• What the task requires:
Of the lines in the data below, write out exactly those from the one holding "[PBE] eitelite Na₂Mg(CO₃)₂: bulk" through the one holding "[r2SCANh] Ca₁₂Al₁₄O₃₃ (dodecacalcium", both included.

• Exercise data:
╔══
DFT results

[rev-vdW-DF2] rock-salt BaO (space group Fm-3m): bulk modulus = 75 GPa; vs expt.: bulk modulus = 74.06 GPa (298 K, isothermal)
[PBE] eitelite Na₂Mg(CO₃)₂: bulk modulus = 62 GPa; vs expt.: bulk modulus = 71.1 GPa (single crystal, synchrotron single-crystal XRD in a diamond-anvil cell to 13.7 GPa)
[vdW-DF-cx] chalcopyrite TlCuSe₂: lattice constant a = 5.876 Å, lattice constant c = 11.838 Å; vs expt.: a = 5.83, c = 11.6 Å (chalcopyrite, 298 K)
[SCAN] chalcopyrite zinc silicon diphosphide (space group I4̄2d): theoretical least direct gap = 1.55 eV; vs expt.: smallest direct gap = 3.03 eV (80 K, thermoreflection)
[PBEsol] hexagonal tantalum diboride: lattice constant c = 3.284 Å; vs expt.: a = 3.078, c = 3.265 Å (AlB2 type)
[r2SCAN] α-MoO3 (space group Pnma) (remark: the highest of several in any direction): LO phonon at Γ = 1061 cm⁻¹
[HSE06+D3] Mo2S3 (space group P21/m): volume = 15.6 Å³/atom; vs expt.: volume = 16.48 Å³/atom (diffraction)
[r2SCAN] hambergite (Be₂(BO₃)(OH)): static dielectric constant = 4.7
[r2SCANh] Ca₁₂Al₁₄O₃₃ (dodecacalcium hepta-aluminate) (space group I4̄), on the r2SCAN structure: theoretical least direct gap = 2.96 eV; vs expt.: Ca12Al14O33 (C12A7, I-43d): band gap = 7.0 eV
[r2SCAN+D3] geikielite (magnesium metatitanate) (space group R3̄) (remark: of the electrons alone, at long wavelengths): refractive index = 2.09, birefringence = 0.271; vs expt.: refractive index = 2.19 (geikielite (hexagonal), mean index)
[PBE+D3] Co₂TiSi (space group Fm3̄m): net magnetic moment = 0.50 μB/atom; vs expt.: saturation moment per atom = 0.49 μB (L2_1)
[PBE0] BaY₂ZnO₅ (space group Pnma): lattice constant a = 12.306 Å, lattice constant b = 5.696 Å, lattice constant c = 7.076 Å; vs expt.: a = 12.337, b = 5.709, c = 7.07 Å (powder X-ray Rietveld refinement, on the paper's own axes)
[PBE+D3] U₃Si (triuranium silicide) (space group I4/mcm): formation energy = -0.26 eV/atom; vs expt.: formation enthalpy = -105 kJ/mol (at 298 K, by calorimetry)
[r2SCAN] ZrI3 (space group Pmmn): cohesive energy = 3.50 eV per atom
[PBEsol] chalcopyrite magnesium silicon diphosphide: volume = 20.7 Å³/atom; vs expt.: volume = 20.65 Å³/atom (diffraction)
[r2SCAN0] In₄(P₂S₆)₃ (space group P2₁/c): lattice constant a = 7.095 Å, lattice constant b = 10.553 Å, lattice constant c = 18.298 Å, cell angle β = 106.73 degrees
╚══
• Written reply:
[PBE] eitelite Na₂Mg(CO₃)₂: bulk modulus = 62 GPa; vs expt.: bulk modulus = 71.1 GPa (single crystal, synchrotron single-crystal XRD in a diamond-anvil cell to 13.7 GPa)
[vdW-DF-cx] chalcopyrite TlCuSe₂: lattice constant a = 5.876 Å, lattice constant c = 11.838 Å; vs expt.: a = 5.83, c = 11.6 Å (chalcopyrite, 298 K)
[SCAN] chalcopyrite zinc silicon diphosphide (space group I4̄2d): theoretical least direct gap = 1.55 eV; vs expt.: smallest direct gap = 3.03 eV (80 K, thermoreflection)
[PBEsol] hexagonal tantalum diboride: lattice constant c = 3.284 Å; vs expt.: a = 3.078, c = 3.265 Å (AlB2 type)
[r2SCAN] α-MoO3 (space group Pnma) (remark: the highest of several in any direction): LO phonon at Γ = 1061 cm⁻¹
[HSE06+D3] Mo2S3 (space group P21/m): volume = 15.6 Å³/atom; vs expt.: volume = 16.48 Å³/atom (diffraction)
[r2SCAN] hambergite (Be₂(BO₃)(OH)): static dielectric constant = 4.7
[r2SCANh] Ca₁₂Al₁₄O₃₃ (dodecacalcium hepta-aluminate) (space group I4̄), on the r2SCAN structure: theoretical least direct gap = 2.96 eV; vs expt.: Ca12Al14O33 (C12A7, I-43d): band gap = 7.0 eV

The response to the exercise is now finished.